I am sure you are saying, “Come on Adi. Tell us something new”. Okay then, this is the news: Don Bradman’s average could actually be 100 if we are to believe a particular gentleman by name Charles Davis [a former scientist, is now a sport statistician. He is the author of Best Of The Best, a detailed examination of Bradman's career]. This is how the story goes as quoted by him here.
Some years ago I embarked on a project to examine old Test match scorebooks closely, to uncover previously hidden statistics, such as balls faced. Over the years, it came as a great surprise to find that apparent errors and anomalies arise quite regularly.
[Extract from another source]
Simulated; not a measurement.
{"formula": "BaZn2Sn2O7", "space_group": "I4/mmm", "property": "phonon spectrum", "method": {"name": "harmonic phonons by finite displacements in r²SCAN", "program": "The DFT code for the forces and phonopy 4.13 for the interpolation, with our own scripts for the force constants and sums", "known_error": "In our tests of r²SCAN on insulators without moments, the highest optical frequency at Γ, without any longitudinal shift, was typically 1.3% from the measured one (91 crystals) and the entropy at 298 K 1.2% (62), with nine in ten within about 6 and 4%, but one soft polar mode was 30% too low."}, "notes": ["The force constants are from frozen waves at 4 distinct wavevectors, on a superlattice that is at least 8 Å across.", "The LO–TO splitting is from Born charges and ε∞ found by perturbation theory with r²SCAN.", "The optical frequencies at Γ are without the shift of the longitudinal modes.", "On a superlattice under 10 Å across the displacements may be off by 5% or more, since it has few of the long waves on which they rest.", "The sums over the modes are given whether or not the crystal survives to each temperature, and leave out anharmonicity and thermal expansion.", "An instability between the calculated wavevectors could be missed, as could a weak one to a uniform strain.", "The Debye temperature is that of a Debye spectrum with the same mean frequency, and can lie far from the usual one, which rests on the sound waves.", "The dispersion's lines are in the reciprocal axes of the conventional cell, and run from Γ up to the wave that doubles the primitive cell. A point with * is interpolated, which is least sure for the lowest branches, and can make a real mode imaginary. At ζ = 0 the longitudinal modes have their shift for that direction. On a superlattice under 10 Å across, a low mode with * can be off by half or more, as one was in our test of HfVGe.", "Wavevectors q are in the reciprocal axes of the conventional cell.", "The values leave out spin–orbit coupling.", "The remaining notes are on the crystal's structure and ground state.", "The gap of an oxide of Zn, Cd, In or tetravalent Sn in r²SCAN is often half the real one."], "values": {"has_imaginary_modes": false, "highest_frequency_cm-1": 775, "optical_frequencies_at_gamma_cm-1": [103, 103, 112, 112, 112, 116, 145, 145, 171, 196, 196, 209, 224, 224, 250, 251, 251, 253, 261, 261, 287, 360, 360, 416, 452, 452, 558, 569, 603, 603, 608, 608, 736], "highest_longitudinal_frequency_at_gamma_cm-1": 775, "frequencies_at_zone_boundary_cm-1": {"q = (0, 0, 1)": [58, 58, 70, 70, 91, 115, 123, 125, 125, 144, 144, 154, 195, 195, 224, 224, 235, 249, 255, 255, 257, 257, 267, 359, 359, 406, 426, 452, 452, 552, 604, 604, 607, 607, 613, 774], "q = (1/2, 1/2, 0)": [58, 70, 82, 92, 102, 109, 126, 128, 136, 153, 155, 166, 200, 200, 221, 235, 238, 263, 276, 281, 297, 317, 320, 347, 351, 352, 371, 467, 468, 502, 521, 534, 534, 626, 715, 756], "q = (1/2, 0, 1/2)": [70, 87, 96, 98, 113, 121, 125, 130, 145, 175, 176, 189, 202, 210, 217, 224, 230, 243, 268, 274, 276, 296, 313, 322, 398, 411, 412, 447, 456, 534, 546, 604, 607, 608, 675, 748]}, "dispersion_cm-1": {"(ζ, 0, 0)": {"ζ = 0": [0, 0, 0, 103, 106, 112, 113, 113, 116, 145, 149, 171, 196, 196, 209, 224, 232, 250, 251, 253, 261, 261, 287, 301, 360, 416, 452, 452, 467, 558, 569, 603, 608, 608, 694, 736], "ζ = 1/2*": [70, 87, 96, 101, 110, 113, 125, 139, 144, 175, 177, 191, 196, 212, 215, 225, 229, 243, 268, 274, 283, 288, 316, 321, 398, 411, 412, 447, 456, 533, 546, 604, 607, 608, 675, 748], "ζ = 1": [58, 58, 70, 70, 91, 115, 123, 125, 125, 144, 144, 154, 195, 195, 224, 224, 235, 249, 255, 255, 257, 257, 267, 359, 359, 406, 426, 452, 452, 552, 604, 604, 607, 607, 613, 774]}, "(ζ, ζ, 0)": {"ζ = 0": [0, 0, 0, 103, 106, 112, 113, 113, 116, 145, 149, 171, 196, 196, 209, 224, 232, 250, 251, 253, 261, 261, 287, 301, 360, 416, 452, 452, 467, 558, 569, 603, 608, 608, 694, 736], "ζ = 1/4*": [67, 76, 89, 104, 106, 118, 134, 152, 152, 163, 169, 182, 201, 208, 216, 227, 237, 239, 241, 255, 276, 294, 313, 323, 350, 386, 392, 483, 494, 527, 551, 559, 563, 624, 708, 752], "ζ = 1/2": [58, 70, 82, 92, 102, 109, 126, 128, 136, 153, 155, 166, 200, 200, 221, 235, 238, 263, 276, 281, 297, 317, 320, 347, 351, 352, 371, 467, 468, 502, 521, 534, 534, 626, 715, 756]}, "(0, 0, ζ)": {"ζ = 0": [0, 0, 0, 103, 103, 113, 113, 116, 131, 145, 145, 196, 196, 209, 218, 224, 224, 250, 251, 251, 253, 261, 261, 360, 360, 415, 416, 452, 452, 558, 603, 603, 608, 608, 608, 775], "ζ = 1/2*": [33, 33, 55, 89, 89, 115, 121, 121, 129, 145, 145, 178, 195, 195, 224, 224, 240, 240, 253, 253, 259, 259, 263, 360, 360, 409, 423, 452, 452, 555, 604, 604, 608, 608, 610, 774], "ζ = 1": [58, 58, 70, 70, 91, 115, 123, 125, 125, 144, 144, 154, 195, 195, 224, 224, 235, 249, 255, 255, 257, 257, 267, 359, 359, 406, 426, 452, 452, 552, 604, 604, 607, 607, 613, 774]}}, "density_of_states": {"bin_width_cm-1": 40, "percent_of_modes": [0, 5, 11, 10, 9, 12, 11, 7, 3, 5, 2, 4, 3, 7, 3, 4, 1, 2, 2, 0]}, "mean_frequency_cm-1": 303, "mean_frequency_by_element_cm-1": {"Ba": 103, "Zn": 172, "Sn": 216, "O": 394}, "debye_temperature_of_the_mean_frequency_K": 582, "widest_gap_cm-1": 21, "branch_groups": [{"branches": 35, "range_cm-1": [0, 715], "kinetic_energy_percent": {"O": 57, "Sn": 17, "Zn": 17}}, {"branches": 1, "range_cm-1": [736, 775], "kinetic_energy_percent": {"O": 97}}], "zero_point_energy_meV_per_atom": 56.4, "vibrational_free_energy_meV_per_atom": {"50 K": 56, "100 K": 54, "200 K": 43, "298 K": 23, "600 K": -76, "1000 K": -264}, "vibrational_entropy_J_per_K_mol_atoms": {"50 K": 1.7, "100 K": 6.3, "200 K": 15.6, "298 K": 23.1, "600 K": 38.6, "1000 K": 50.9}, "isochoric_heat_capacity_J_per_K_mol_atoms": {"50 K": 3.8, "100 K": 9.9, "200 K": 17.0, "298 K": 20.3, "600 K": 23.5, "1000 K": 24.4}, "isochoric_specific_heat_at_298_K_J_per_g_K": 0.395, "mean_on_site_force_constant_N_per_m": {"Ba": 101, "Zn": 137, "Sn": 419, "O": 177}, "rms_displacement_along_one_axis_at_298_K_Å": {"Ba": 0.082, "Zn": 0.083, "Sn": 0.056, "O": 0.09}, "rms_displacement_along_one_axis_at_0_K_Å": {"Ba": 0.036, "Zn": 0.043, "Sn": 0.029, "O": 0.06}, "rms_displacement_by_axis_at_298_K_Å": {"Ba": {"c": 0.093, "perpendicular to c": 0.075}, "Zn": {"c": 0.103, "perpendicular to c": 0.07}, "Sn": {"c": 0.052, "perpendicular to c": 0.058}, "O": {"c": 0.096, "perpendicular to c": 0.087}}}, "structure": {"cell": {"a": 4.156, "c": 17.29}, "sites": [["Ba", "2a", 0, 0, 0], ["Zn", "4d", 0, 0.5, 0.25], ["Sn", "4e", 0, 0, 0.3831], ["O", "2b", 0, 0, 0.5], ["O", "4e", 0, 0, 0.2649], ["O", "8g", 0, 0.5, 0.1212]], "relaxed_in": "r²SCAN", "starting_structure": "a calculated one from the Alexandria database"}, "ground_state": {"method": "r²SCAN", "program": "dft", "energy_above_hull_meV_per_atom": 75, "magnetic_order": "none"}, "notes_on_the_results": {"notes": ["The zone's boundary is listed only where a wave doubles the cell. The softest mode there has 49% of its kinetic energy on Ba and 40% on Sn, and moves the atoms mostly perpendicular to c. Ba moves furthest."]}, "run_times": {"this_property": ["r²SCAN single point (12 atoms, 200 k-points): 11 s on 4 vCPUs (Intel Xeon).", "r²SCAN single point, 36 runs: from 7 s (12 atoms, 200 k-points) to 39 s (24 atoms, 100 k-points) on 16 vCPUs, summing to 12 min.", "r²SCAN DFPT permittivity and Born charges with their ground state (12 atoms, 100 k-points, further k-points of its own for the field's response): 13 s on 16 vCPUs (Intel Xeon).", "phonopy, phonon spectrum and thermal properties from given force constants (12 atoms): 4 s on 4 vCPUs (AMD EPYC).", "phonopy, phonon density of states from given force constants (12 atoms): 3 s on 4 vCPUs (AMD EPYC).", "phonopy, phonon dispersion from given force constants (12 atoms): 2 s on 4 vCPUs (AMD EPYC).", "Together these used 3.2 vCPU-hours."]}}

In the scorebook of the epic eight-day fifth Test of 1928-29 against England in Melbourne, won by Australia by five wickets, there is a “problem” boundary in the final stages, when Bradman was batting with Jack Ryder. (I found this when rescoring the Test, ball by ball, to re-create the exact sequence of events.)
While he goes on waxing eloquent about the errors in those paper-based scoring matches during those days, there comes a point when he does not really want to challenge History and get down to the depth of the matter despite having done the donkey’s work. Maybe it is not practical, but he won’t know if he doesn’t try after having come this close.
Most of Bradman’s scorebooks have not been checked at this level of detail. It is painstaking work. However, the chances of finding other anomalies, based on experience with many other scores, seem high.
Then he says,
Unfortunately, most of these anomalies are inconclusive. If something in a scorebook does not compute, this does not mean that the accepted score must be wrong.
Finally comes the cat on the wall statement,
It is worth remembering, of course, that errors could easily cut both ways: Bradman could lose runs as easily as gain runs this way. Ultimately, that iconic average of 99.94 will probably stand. Wisden is against the retrospective alteration of scores (“that way madness lies”) and I tend to agree. I do think, however, that problems with scores from the pre-computer age may create uncertainties of a few parts in a thousand.
But what is not doubted, ever, is that the average is 99.94. And that is final.